Filter the material, keeping only lines with the word "PBEsol".

» **Provided records**:
::::
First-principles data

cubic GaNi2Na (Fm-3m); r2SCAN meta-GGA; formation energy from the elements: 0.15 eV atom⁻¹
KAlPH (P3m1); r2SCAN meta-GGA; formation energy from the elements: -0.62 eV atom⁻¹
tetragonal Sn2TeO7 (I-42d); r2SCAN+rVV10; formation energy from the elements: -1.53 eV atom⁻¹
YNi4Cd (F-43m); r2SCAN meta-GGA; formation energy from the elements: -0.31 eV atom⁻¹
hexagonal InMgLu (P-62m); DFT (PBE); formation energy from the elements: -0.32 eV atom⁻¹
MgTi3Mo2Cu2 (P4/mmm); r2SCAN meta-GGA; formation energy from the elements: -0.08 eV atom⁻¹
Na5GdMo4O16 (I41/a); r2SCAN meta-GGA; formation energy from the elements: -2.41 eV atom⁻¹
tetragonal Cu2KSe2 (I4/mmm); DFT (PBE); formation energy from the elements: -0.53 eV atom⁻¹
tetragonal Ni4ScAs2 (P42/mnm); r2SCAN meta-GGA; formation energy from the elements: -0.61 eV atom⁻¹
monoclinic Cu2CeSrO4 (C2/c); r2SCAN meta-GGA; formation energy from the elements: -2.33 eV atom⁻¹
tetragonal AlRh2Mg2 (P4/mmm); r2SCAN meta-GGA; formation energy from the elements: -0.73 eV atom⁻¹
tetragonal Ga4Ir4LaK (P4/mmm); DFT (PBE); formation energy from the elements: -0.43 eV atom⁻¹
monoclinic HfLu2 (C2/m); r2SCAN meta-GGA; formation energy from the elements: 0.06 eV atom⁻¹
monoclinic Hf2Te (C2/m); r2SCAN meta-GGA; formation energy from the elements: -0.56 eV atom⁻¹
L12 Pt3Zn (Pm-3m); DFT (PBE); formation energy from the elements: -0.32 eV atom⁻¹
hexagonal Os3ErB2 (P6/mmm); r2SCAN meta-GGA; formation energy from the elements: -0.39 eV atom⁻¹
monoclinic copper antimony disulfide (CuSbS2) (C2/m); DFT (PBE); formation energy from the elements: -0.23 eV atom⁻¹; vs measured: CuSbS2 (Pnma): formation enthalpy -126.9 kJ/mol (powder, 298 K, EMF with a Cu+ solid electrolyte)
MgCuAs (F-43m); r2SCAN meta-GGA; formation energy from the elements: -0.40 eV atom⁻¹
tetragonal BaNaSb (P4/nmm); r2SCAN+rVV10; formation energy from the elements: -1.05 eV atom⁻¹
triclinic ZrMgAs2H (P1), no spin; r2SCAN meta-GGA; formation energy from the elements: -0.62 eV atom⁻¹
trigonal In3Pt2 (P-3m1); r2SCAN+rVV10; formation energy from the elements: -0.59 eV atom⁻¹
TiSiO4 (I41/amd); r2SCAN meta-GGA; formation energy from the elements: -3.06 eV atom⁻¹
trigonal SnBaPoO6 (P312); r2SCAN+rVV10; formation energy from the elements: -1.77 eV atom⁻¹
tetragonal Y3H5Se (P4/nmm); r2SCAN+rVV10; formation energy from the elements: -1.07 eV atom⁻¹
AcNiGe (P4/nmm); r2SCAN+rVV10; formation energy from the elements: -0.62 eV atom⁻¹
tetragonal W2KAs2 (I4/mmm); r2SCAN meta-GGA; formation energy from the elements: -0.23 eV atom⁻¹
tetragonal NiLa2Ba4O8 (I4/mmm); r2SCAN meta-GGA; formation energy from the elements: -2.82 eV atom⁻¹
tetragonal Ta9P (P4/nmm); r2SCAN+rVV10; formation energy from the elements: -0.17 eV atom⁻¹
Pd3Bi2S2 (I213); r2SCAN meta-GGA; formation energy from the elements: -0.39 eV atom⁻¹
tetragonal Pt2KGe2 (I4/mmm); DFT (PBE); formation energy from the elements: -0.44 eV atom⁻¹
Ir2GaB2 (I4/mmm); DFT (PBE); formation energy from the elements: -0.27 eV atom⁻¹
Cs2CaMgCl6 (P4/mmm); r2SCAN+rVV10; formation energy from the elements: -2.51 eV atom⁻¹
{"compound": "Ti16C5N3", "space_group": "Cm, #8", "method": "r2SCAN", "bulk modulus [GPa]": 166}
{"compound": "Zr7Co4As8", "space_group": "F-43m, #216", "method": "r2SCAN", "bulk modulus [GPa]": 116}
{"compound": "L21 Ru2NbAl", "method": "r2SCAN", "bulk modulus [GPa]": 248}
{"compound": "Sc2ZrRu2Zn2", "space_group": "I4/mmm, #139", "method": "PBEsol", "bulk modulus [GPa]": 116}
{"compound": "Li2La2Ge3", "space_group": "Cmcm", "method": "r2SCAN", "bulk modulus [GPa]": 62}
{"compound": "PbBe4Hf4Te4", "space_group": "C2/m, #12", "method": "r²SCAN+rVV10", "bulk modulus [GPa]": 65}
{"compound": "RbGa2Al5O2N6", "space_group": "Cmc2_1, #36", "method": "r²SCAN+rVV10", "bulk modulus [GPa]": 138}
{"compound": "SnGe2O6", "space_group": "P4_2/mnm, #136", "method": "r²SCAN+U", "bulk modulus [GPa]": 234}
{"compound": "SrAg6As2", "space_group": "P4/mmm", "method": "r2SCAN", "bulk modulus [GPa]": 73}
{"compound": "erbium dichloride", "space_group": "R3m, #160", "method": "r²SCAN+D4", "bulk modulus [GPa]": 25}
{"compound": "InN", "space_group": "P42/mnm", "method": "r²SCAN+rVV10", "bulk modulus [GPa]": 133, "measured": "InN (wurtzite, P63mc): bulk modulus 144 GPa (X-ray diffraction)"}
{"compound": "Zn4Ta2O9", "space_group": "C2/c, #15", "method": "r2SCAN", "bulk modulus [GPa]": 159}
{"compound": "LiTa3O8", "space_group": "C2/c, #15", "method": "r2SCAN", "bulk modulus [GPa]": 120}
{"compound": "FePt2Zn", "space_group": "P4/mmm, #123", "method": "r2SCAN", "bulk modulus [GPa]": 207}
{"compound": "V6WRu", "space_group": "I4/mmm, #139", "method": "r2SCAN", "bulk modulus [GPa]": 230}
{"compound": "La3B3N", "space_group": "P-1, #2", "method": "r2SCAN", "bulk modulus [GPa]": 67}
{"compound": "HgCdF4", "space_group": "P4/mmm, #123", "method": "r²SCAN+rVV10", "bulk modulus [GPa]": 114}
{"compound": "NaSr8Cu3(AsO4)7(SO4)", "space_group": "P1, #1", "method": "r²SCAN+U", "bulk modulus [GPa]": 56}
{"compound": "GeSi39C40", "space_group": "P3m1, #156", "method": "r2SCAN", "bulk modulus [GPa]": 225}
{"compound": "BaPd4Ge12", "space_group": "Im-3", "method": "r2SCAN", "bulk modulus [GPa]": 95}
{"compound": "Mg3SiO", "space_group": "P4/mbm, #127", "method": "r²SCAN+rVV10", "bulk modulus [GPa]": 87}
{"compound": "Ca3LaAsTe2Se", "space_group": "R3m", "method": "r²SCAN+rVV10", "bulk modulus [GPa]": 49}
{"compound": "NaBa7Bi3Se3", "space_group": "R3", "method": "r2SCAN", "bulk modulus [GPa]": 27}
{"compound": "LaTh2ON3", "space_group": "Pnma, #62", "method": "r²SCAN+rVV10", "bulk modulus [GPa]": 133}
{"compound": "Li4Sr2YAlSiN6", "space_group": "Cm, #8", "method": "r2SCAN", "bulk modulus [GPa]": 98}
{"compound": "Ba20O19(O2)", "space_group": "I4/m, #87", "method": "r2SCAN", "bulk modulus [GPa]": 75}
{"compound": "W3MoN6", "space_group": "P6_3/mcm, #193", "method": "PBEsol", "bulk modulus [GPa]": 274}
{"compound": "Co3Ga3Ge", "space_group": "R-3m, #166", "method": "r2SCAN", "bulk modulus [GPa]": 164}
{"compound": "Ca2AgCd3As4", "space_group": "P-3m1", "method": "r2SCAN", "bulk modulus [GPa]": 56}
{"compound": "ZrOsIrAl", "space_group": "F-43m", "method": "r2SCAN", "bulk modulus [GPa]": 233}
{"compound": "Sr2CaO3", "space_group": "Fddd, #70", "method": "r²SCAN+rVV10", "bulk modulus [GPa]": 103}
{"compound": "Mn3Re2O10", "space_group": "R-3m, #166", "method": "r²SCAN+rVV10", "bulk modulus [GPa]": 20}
::::
» **Expected output**:
{"compound": "Sc2ZrRu2Zn2", "space_group": "I4/mmm, #139", "method": "PBEsol", "bulk modulus [GPa]": 116}
{"compound": "W3MoN6", "space_group": "P6_3/mcm, #193", "method": "PBEsol", "bulk modulus [GPa]": 274}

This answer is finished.